**Required action 1**
In the forum thread on logits and scores, in which decoding case are scores said to equal logits?
**Required action 2**
List every numeric value that appears in the sample tensor printed in the forum thread on logits and scores.

**Quoted passage**
- - - - - - -
What is the difference between logits and scores?

The documentation in the link above makes me believe that scores is just a “processed” version of logits. This begs the question: how exactly are these logits processed?

I took a sample of these scores myself, and they look no different in meaning to logits. They don’t look like probabilities since some of them are clearly negative or above 1.0.

tensor([[-7.5898, -5.9922, 18.5625,  ..., -8.4844, -4.7539, -4.6758]],
                             device='cuda:0'))

Can someone please explain to me what these scores really are?

The links documentation is just the data class. I think the method of processing would vary based on where this class is used. I would guess in many cases the logits would just be softmaxed into a probability distribution.

1 Like

I believe all the processing functions, including top-k and temperature operations, can be found in the file transformers/generation/logits_process.py. They are called by class GenerationMixin.

Scores are equal to logits in case of greedy decoding, but are different in case of more fancy decoding methods like contrastive decoding (in that case, the scores of the selected tokens are the logits after contrastive penalties and re-ranking have been applied).
- - - - - - -
**Dataset section**
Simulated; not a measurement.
{"formula": "LaCo2Si", "space_group": "P6_3/mmc", "property": "orbital make-up of the electronic states", "method": {"name": "r²SCAN, with Löwdin's projections of the states", "program": "our DFT code", "known_error": "In our tests on 61 crystals, our DFT code and VASP agreed within 0.05 eV on a centre and 1 point on a share nine times in ten, but another choice of orbitals often changes a share by 10 to 60% of itself, and typically moves a centre by 0.1 eV, or by 0.3 for an early metal's d and 0.7 for a metal's p."}, "notes": ["Our DFT code projects the states on free atoms' orbitals, made orthogonal by Löwdin's method, and our own script averages over energy, so counts and shares are approximate.", "A shell's centre is the mean energy of the middle 80% of its filled states, over all its element's atoms, and its marks are the means around their 10% and 90% points. Its count includes its share of the bonds, so a formally empty shell has one too.", "Energies are from the Fermi level, and states are counted down to −12 eV, or −17 for La 5d and Si 3p. A shell may have gaps between its marks, so its centre is a mean and needn't be a level. Weight in a distant band can pull a mark far out, and the centre too.", "Densities of states are of both spins, and are converged to about 5%, except beside narrow peaks and in dips. Those at the Fermi level are averaged over about 0.1 eV, so beside a steep edge they take in its tail.", "The rest of the states lies in shells that aren't named, such as most elements' outer s, or in no orbital, as between the atoms. Most metals' empty p shells aren't projected on, so their neighbours' counts and shares take in part of that weight.", "The d shell of La is wide enough to take in part of the neighbours' states, so its weight in the filled states and at the Fermi level can be too high.", "The f shell of La is empty in the free atom, so its count is mixed in from other states, and its weight in the filled states and at the Fermi level depends much on the projection.", "The remaining notes are on the crystal's structure and ground state.", "r²SCAN puts the magnetic metals Cr, Fe and Co too low in energy beside many of their compounds, so one that has been made can seem unstable, most of all where that element is among its competing phases.", "r²SCAN can give a metal moments that are too large, or that the real one lacks, and can choose the wrong order."], "structure": {"cell": {"a": 4.072, "c": 10.32}, "sites": [["La", "2c", "1/3", "2/3", 0.25], ["Co", "4f", "1/3", "2/3", 0.5208], ["Si", "2a", 0, 0, 0]], "relaxed_in": "r²SCAN", "starting_structure": "a calculated one from the Alexandria database"}, "values": {"filled_shells": {"La 5d": {"electrons_per_atom": 2.2, "centre_eV": -2.28, "lower_mark_eV": -6.2, "upper_mark_eV": -0.3}, "La 4f": {"electrons_per_atom": 0.2, "centre_eV": -1.92, "lower_mark_eV": -4.4, "upper_mark_eV": -0.3}, "Co 3d": {"electrons_per_atom": 7.8, "centre_eV": -2.73, "lower_mark_eV": -4.5, "upper_mark_eV": -1.1}, "Si 3p": {"electrons_per_atom": 3.2, "centre_eV": -3.58, "lower_mark_eV": -5.8, "upper_mark_eV": -1.0}}, "states_at_the_fermi_level_per_eV_per_atom": 0.8, "mean_states_per_eV_per_atom_in_ranges_from_the_fermi_level": {"−1.5 to 0 eV": 0.68, "−0.3 to 0 eV": 0.61, "0 to 0.3 eV": 1.02, "0 to 1.5 eV": 1.05}, "shares_at_the_fermi_level_percent": {"Co 3d": 54, "La 5d": 29, "Si 3p": 6, "La 4f": 3, "the rest": 8}, "states_at_the_fermi_level_per_eV_per_atom_of_its_element": {"La 5d": 0.92, "La 4f": 0.09, "Co 3d": 0.86, "Si 3p": 0.2}}, "ground_state": {"method": "r²SCAN", "program": "our DFT code", "energy_above_hull_meV_per_atom": 102, "magnetic_order": "ferromagnetic"}, "notes_on_the_results": {"notes": ["Within 1.5 eV of the Fermi level the density of states, per eV and atom and averaged over about 0.1 eV, is highest (1.44) at the lower end of that range. Within 1.5 eV of the Fermi level it is lowest (0.49) at −0.50 eV."]}, "run_times": {"this_property": ["Our DFT code, r²SCAN single point with density of states (8 atoms, 400 k-points, 2,527-point k-mesh for the density of states, spin-polarised): 15 s on 16 vCPUs (AMD EPYC)."]}}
- - - - - - -
**Final answer 1**
Scores equal logits in greedy decoding.

**Final answer 2**
-7.5898, -5.9922, 18.5625, -8.4844, -4.7539, -4.6758